Illinois manufacturers are acutely aware of the fact that continuing state-mandated cost increases for manufacturing over a period of years have resulted in a serious loss of high-paying manufacturing jobs for Illinois. As a direct result, the population growth of Illinois is stalled, per capita income has dropped precipitously, job growth has halted. This type of economic stress creates a continuing need for more tax increases to fund problems that arise from a lowering of economic wealth and an increasing number of people and institutions who depend on the private sector to support their well-being. Obviously, this is not encouraging to manufacturers considering the expansion or even retention of existing manufacturing facilities in the state.

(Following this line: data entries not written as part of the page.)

Calculations on aqueous acid attack by H$_3$O⁺ on cluster-modeled SiO$_2$ (Si(OH)$_3$-OSi(OH)$_3$) with hydrolytic Si-O bond rupture (3 added explicit waters, c(etchant) = 1 mol/L, along the associative path) with PBE0-D3(BJ)/SMD//B3LYP-D4 (remark: this method missed its lab check; probably too high, as the hydronium must stay beside the bond) yield a relative Gibbs energy of the pre-reactive complex (25 °C, separated reactants as zero) of 13.7 kJ mol⁻¹, a Gibbs free energy of the first transition state (Si-O bond formation and H transfer) relative to the separated reactants at 25 °C of 89.9 kJ mol⁻¹, a ΔG(separated reactants → intermediate adduct) at 25 °C of 83.4 kJ mol⁻¹, a free energy of the second transition state (Si–O bond breaking and hydrogen transfer) with respect to the isolated reactants at 25 °C of 85.4 kJ mol⁻¹ and a relative free energy of the product complex (PC) at 25 °C, with the sum of the isolated reactants set to zero of 39.4 kJ mol⁻¹.
Calculations on the aqueous cleavage of the B-N bond of B(OH)2-NHB(NH2)2 (a cluster model of boron nitride) by HF (3 further explicit waters, etchant at 1 mol/L, associative path) with ωB97M-V/SMD//B3LYP-D4 (remark: this method missed its lab check) yield a relative Gibbs energy of the pre-reactive complex (25 °C, separated reactants as zero) of 9.7 kJ mol⁻¹, a first transition-state free energy referenced to the reactants at infinite separation (boron–fluorine bond formation, 25 °C) of 59.5 kJ mol⁻¹, a ΔG(separated reactants → intermediate adduct) at 25 °C of -11.2 kJ mol⁻¹, a ΔG$_{TS2}$ relative to the free reactants (B-N breaking, T = 25 °C) of 10.8 kJ mol⁻¹ and a relative free energy of the product complex (PC) at 25 °C, with the sum of the isolated reactants set to zero of -16.0 kJ mol⁻¹.
With LC-ωPBE-D3(BJ)/SMD//B3LYP-D4, we obtain for Ge–Si bond oxidation in GeH(SiH$_3$)(OH)-SiH$_3$ (SiGe model cluster) by aqueous HO$_2$⁻ (stepwise oxidative pathway, 1 M etchant, 3 added explicit waters) (remark: this method missed its lab check) a relative Gibbs energy of the pre-reactive complex (25 °C, separated reactants as zero) of 21.7 kJ mol⁻¹, a Gibbs energy of the uncleaved intermediate referenced to infinitely separated reactants at 25 °C of 12.3 kJ mol⁻¹, a Gibbs energy of the second transition state relative to the separated reactants (Ge-O forms, Ge-Si breaks and O-O breaks, 25 °C) of 67.5 kJ/mol and a relative free energy of the product complex (PC) at 25 °C, with the sum of the isolated reactants set to zero of -443.0 kJ mol⁻¹.
Calculations on the cleavage of the Si–Si bond in the Si cluster model SiH(SiH$_3$)(OH)-SiH$_3$ by HF in water (3 added explicit waters, c(etchant) = 1 mol/L, along the associative path) with r2SCAN-D4/SMD//B3LYP-D4 (remark: this method missed its lab check) yield a relative Gibbs energy of the pre-reactive complex (25 °C, separated reactants as zero) of 17.8 kJ mol⁻¹, a ΔG(separated reactants → intermediate adduct) at 25 °C of 55.6 kJ mol⁻¹, a ΔG(25 °C) for separated reactants → TS2 (2 H transfers accompanying Si–Si cleavage) of 86.8 kJ mol⁻¹ and a relative free energy of the product complex (PC) at 25 °C, with the sum of the isolated reactants set to zero of -85.5 kJ mol⁻¹.
Calculations on the rupture of the Si–O bond of Si(NH$_2$)(OH)$_2$-OSiH$_3$ (a model cluster for silicon oxynitride) by a water molecule with the aid of H$_3$PO$_4$ in aqueous solution (3 added explicit waters, c(etchant) = 1 mol/L, along the associative path) with ωB97M-V/C-PCM//B3LYP-D4 (remark: this method missed its lab check) yield a relative Gibbs energy of the pre-reactive complex (25 °C, separated reactants as zero) of 7.8 kJ mol⁻¹, a first transition-state free energy referenced to the reactants at infinite separation (silicon–oxygen bond formation, 25 °C) of 14.6 kJ mol⁻¹, a ΔG(INT1, adduct) at 25 °C relative to separated reactants of 14.5 kJ mol⁻¹, a Gibbs free energy of the second intermediate (adduct) relative to the separated reactants at 25 °C of -0.6 kJ mol⁻¹, a ΔG(INT3, adduct) vs. separated reactants at 25 °C of 21.4 kJ mol⁻¹ and a Gibbs free energy of the fourth transition state (Si-O bond cleavage) relative to the separated reactants at 25 °C of 44.4 kJ mol⁻¹.
With PBE0-D3(BJ)/SMD//B3LYP-D4, we obtain for NH$_2$O⁻-induced rupture of the Si–C bond of Si(OH)$_3$-CH$_2$SiH$_3$ (a molecular model of SiC or SiCO) in aqueous media (3 added explicit waters, c(etchant) = 1 mol/L, along the associative path) (remark: this method missed its lab check) a relative Gibbs energy of the pre-reactive complex (25 °C, separated reactants as zero) of -27.6 kJ mol⁻¹, a first transition-state free energy referenced to the reactants at infinite separation (silicon–oxygen bond formation, 25 °C) of 23.2 kJ mol⁻¹, a ΔG(separated reactants → intermediate adduct) at 25 °C of 17.8 kJ mol⁻¹, a Gibbs free energy of TS2 (Si–C bond cleavage with H transfer) relative to the separated reactants at 25 °C of 105.6 kJ mol⁻¹ and a relative free energy of the product complex (PC) at 25 °C, with the sum of the isolated reactants set to zero of -79.8 kJ mol⁻¹.
Calculations on HF$_2$⁻-mediated Ge–Si bond scission in the SiGe model cluster Ge(OH)$_2$F-SiH$_3$ in water (3 added explicit waters, c(etchant) = 1 mol/L, along the associative path) with r2SCAN-D4/SMD//B3LYP-D4 (remark: this method missed its lab check) yield a relative Gibbs energy of the pre-reactive complex (25 °C, separated reactants as zero) of 9.6 kJ mol⁻¹, a Gibbs free energy of the first transition state (Ge-F bond formation and H transfer) relative to the separated reactants at 25 °C of 15.0 kJ mol⁻¹, a ΔG(INT1, adduct) at 25 °C relative to separated reactants of -2.1 kJ mol⁻¹, a ΔG(TS2, Ge–F formation + H transfer) vs. separated reactants at 25 °C of 51.9 kJ mol⁻¹, a Gibbs free energy of the second intermediate (adduct) relative to the separated reactants at 25 °C of 19.5 kJ mol⁻¹ and a Gibbs free energy change from the isolated reactants to transition state 3 (germanium–silicon bond scission) at 25 °C of 142.9 kJ mol⁻¹.
With ωB97M-V/C-PCM//B3LYP-D4, we obtain for Ga–P bond oxidation in Ga(OH)$_2$(H$_2$O)-PH$_2$ (GaP cluster model) by aqueous Cl$_2$ (stepwise oxidative pathway, 1 M etchant, 3 added explicit waters) (remark: this method missed its lab check; includes the metal's uptake of water; the metal may hold too few waters) a relative Gibbs energy of the pre-reactive complex (25 °C, separated reactants as zero) of -5.7 kJ mol⁻¹, a Gibbs energy of the first intermediate relative to the separated reactants (with the bond whole and no new group other than water on the metal after the oxidant has split, 25 °C) of -205.4 kJ/mol, a Gibbs energy of the second intermediate relative to the separated reactants (with the bond whole and no new group other than water on the metal after the oxidant has split, 25 °C) of -224.8 kJ/mol, a Gibbs energy of the third intermediate relative to the separated reactants (with the bond whole and a new group other than water on the metal after the oxidant has split, 25 °C) of -245.6 kJ/mol, a Gibbs free energy of the fourth transition state (Ga-P bond cleavage) relative to the separated reactants at 25 °C of -240.5 kJ mol⁻¹ and a relative free energy of the product complex (PC) at 25 °C, with the sum of the isolated reactants set to zero of -348.5 kJ mol⁻¹.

We believe that the governor and the General Assembly must come to grips with the grave problems of Illinois' rapidly deteriorating industrial base. A tax increase could be of minor interest to Illinois manufacturers if their primary concerns were addressed by:
• Reducing the high cost of workers comp.
• Reducing unemployment taxes.
• Repealing the Scaffold Act.
• Eliminating the tax on energy used in manufacturing production.
• A five-year moratorium on additional environmental regulations.
Since all of the exorbitant costs related to the above are paid without regard to whether a manufacturer has a profit, positive action on these measures alone would bring a sharp improvement in the Illinois manufacturing climate and be such a significant force for creating jobs in Illinois that the proposed taxes on income could be much more easily absorbed by the economy of this state. The General Assembly and the governor cannot continue to keep the outlandish state-mandated employment cost burden that currently confronts Illinois manufacturers if they expect meaningful job growth to ever again occur in Illinois.
It's time for the governor and the Illinois General Assembly to alleviate these major employer problems and thus convince those in the industrial sector that our government leaders understand the need for cutting employer costs in order to increase Illinois employment. Manufacturers are aware that economic development in Illinois is not going to come about as a result of manipulating the marketplace through subsidies or property tax abatements. Meaningful economic development will come when the governor and the majority members of the Illinois General Assembly are ready to acknowledge that the tax and overhead burden on Illinois industry, to the extent that it's controlled by Illinois government, must be reduced.
William E. Dart is vice president for government affairs of the Illinois Manufacturers' Association. The IMA's 5,100 members employ 771,000 people, 75 percent of Illinois citizens employed in manufacturing.